Interpreting the First Amendment of the Constitution Essay

Custom Student Mr. Teacher ENG 1001-04 30 September 2016

Interpreting the First Amendment of the Constitution

The notion of being free to choose whatever religion a citizen wants to posses is notoriously known to be a liberty dictated by the first amendment. “Congress shall make no law respecting an establishment of religion, or prohibiting the free exercise thereof,” (A-18 Brinkley) are the famous words of the constitution. Yet, this same law also states that the legislative branch of the U. S. government does not have the authority to favor one religion over the other. In fact, it dictates that the government must remain secular when it comes to the affairs of religion as it cannot respect any one particular religion over another.

Thus, there can never be a national religion, an American version of the Anglican Church, as it would hinder the government from preserving the freedom to choose between religions. The other liberties guaranteed by this amendment were the rights of speech, the press, “or the right of the people peaceably to assemble, and petition the Government for a redress of grievances” (A-18 Brinkley). These are all liberties that allow for the citizens of the nation to protest the government. Civilians can protest through their speech, which may hold accusatory claims against the government, in public areas.
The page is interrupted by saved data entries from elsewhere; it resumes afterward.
Simulation summary

We ran r²SCAN+rVV10 on amorphous GeTeSeS (atomic ratio Ge:Te:Se:S = 27:24:39:10) (remark: a learned potential made the glass) and found that its density is 4.397 g/cm³, its Young's modulus is 17.5 GPa, its mean coordination is 2.56, its mean bond length is 2.441 Å and its formation energy is -0.131 eV/atom.
When amorphous GeSbSe (atomic ratio Ge:Sb:Se = 31:37:32) is calculated with r²SCAN+rVV10 (remark: a learned potential made the glass), the density is 5.353 g/cm³, the Young's modulus is 32.3 GPa, the mean coordination is 3.06, the mean bond length is 2.631 Å and the formation energy is -0.00772 eV/atom.
When amorphous Al–Ta–La–O (19.9 at.% Al, 11.3 at.% Ta, 4.3 at.% La and 64.5 at.% O) is calculated with DFT-r2SCAN (remark: a learned potential made the glass), the static dielectric constant is 14.5.
We ran r²SCAN with HSE06's shift on amorphous Sn52Zn32W16 oxide (remark: a learned potential made the glass) and found that its computed Tauc gap is 3.06 eV and its refractive index at 633 nm is 2.041.
We ran DFT-r2SCAN on amorphous Si–Mg–O–N (30.2 at.% Si, 9.5 at.% Mg, 41 at.% O and 19.3 at.% N) (remark: a learned potential made the glass) and found that its formation energy is -2.24 eV/atom.
When amorphous Zn–In–Al–O (23.7 at.% Zn, 15.2 at.% In, 5.8 at.% Al and 55.3 at.% O) is calculated with r²SCAN with HSE06's shift (remark: a learned potential made the glass), the refractive index at 633 nm is 2.037.
We ran r²SCAN with HSE06's shift on amorphous Al–Si–Ca–O (20 at.% Al, 11.4 at.% Si, 7.9 at.% Ca and 60.7 at.% O) (remark: a learned potential made the glass) and found that its computed Tauc gap is 6.12 eV and its refractive index at 633 nm is 1.621.
When amorphous In–Ga–Zn–O (16.7 at.% In, 15.9 at.% Ga, 9.2 at.% Zn and 58.2 at.% O) is calculated with r²SCAN+rVV10 (remark: a learned potential made the glass), the density is 6.062 g/cm³, the Young's modulus is 110 GPa, the mean coordination of the cations is 4.95, the mean bond length is 2.033 Å and the formation energy is -1.83 eV/atom.
When amorphous NiYW (atomic ratio Ni:Y:W = 51:39:10) is calculated with DFT-r2SCAN (remark: a learned potential made the glass), the density is 7.452 g/cm³, the mean coordination is 11.7, the mean bond length is 2.946 Å and the formation energy is -0.160 eV/atom.
We ran r²SCAN with HSE06's shift on amorphous Si–B–Zr–O–N (23.2 at.% Si, 9.4 at.% B, 6.7 at.% Zr, 34 at.% O and 26.7 at.% N) (remark: a learned potential made the glass) and found that its computed Tauc gap is 3.81 eV and its refractive index at 633 nm is 1.864.
We ran DFT-r2SCAN on amorphous Al–Y–Sc–O (14.4 at.% Al, 14 at.% Y, 11.6 at.% Sc and 60 at.% O) (remark: a learned potential made the glass) and found that its formation energy is -3.522 eV/atom.
We ran r²SCAN+rVV10 on amorphous Y–Zr–O (29 at.% Y, 9.2 at.% Zr and 61.8 at.% O) (remark: a learned potential made the glass) and found that its density is 5.183 g/cm³, its Young's modulus is 109 GPa, its mean coordination of the cations is 6.18, its mean bond length is 2.248 Å and its formation energy is -3.78 eV/atom.
We ran r²SCAN+rVV10 on amorphous Si–Zr–O (25.7 at.% Si, 7.7 at.% Zr and 66.7 at.% O) (remark: a learned potential made the glass) and found that its density is 2.885 g/cm³, its Young's modulus is 70.6 GPa, its mean coordination of the cations is 4.35, its mean bond length is 1.746 Å and its formation energy is -3.10 eV/atom.
We ran DFT-r2SCAN on amorphous Zr10Te90 oxide (remark: a learned potential made the glass) and found that its static dielectric constant is 23.5.
When amorphous Ta–Pb–O (25.2 at.% Ta, 5.9 at.% Pb and 68.9 at.% O) is calculated with DFT-r2SCAN (remark: a learned potential made the glass), the static dielectric constant is 20.7.
We ran DFT-r2SCAN on amorphous B61Mg39 oxide (remark: a learned potential made the glass) and found that its static dielectric constant is 6.14.
We ran r²SCAN with HSE06's shift on amorphous GeSiTe (atomic ratio Ge:Si:Te = 17:18:65) (remark: a learned potential made the glass; this method failed a lab check: Tauc gap, between like materials) and found that its computed Tauc gap is 0.696 eV.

Americans are allowed the right to publish grievances in the press, free of censorship from a legislative body, as well. These are liberties that allow for organizations to spread information and knowledge over any form of tyranny they may feel the government bestows onto the population. These are also lubricating actions that more easily allow for assemblies to form and confront the government over such issues. Really, the amendment is a formula for allowing the civilian populous to restrain the authority of the government.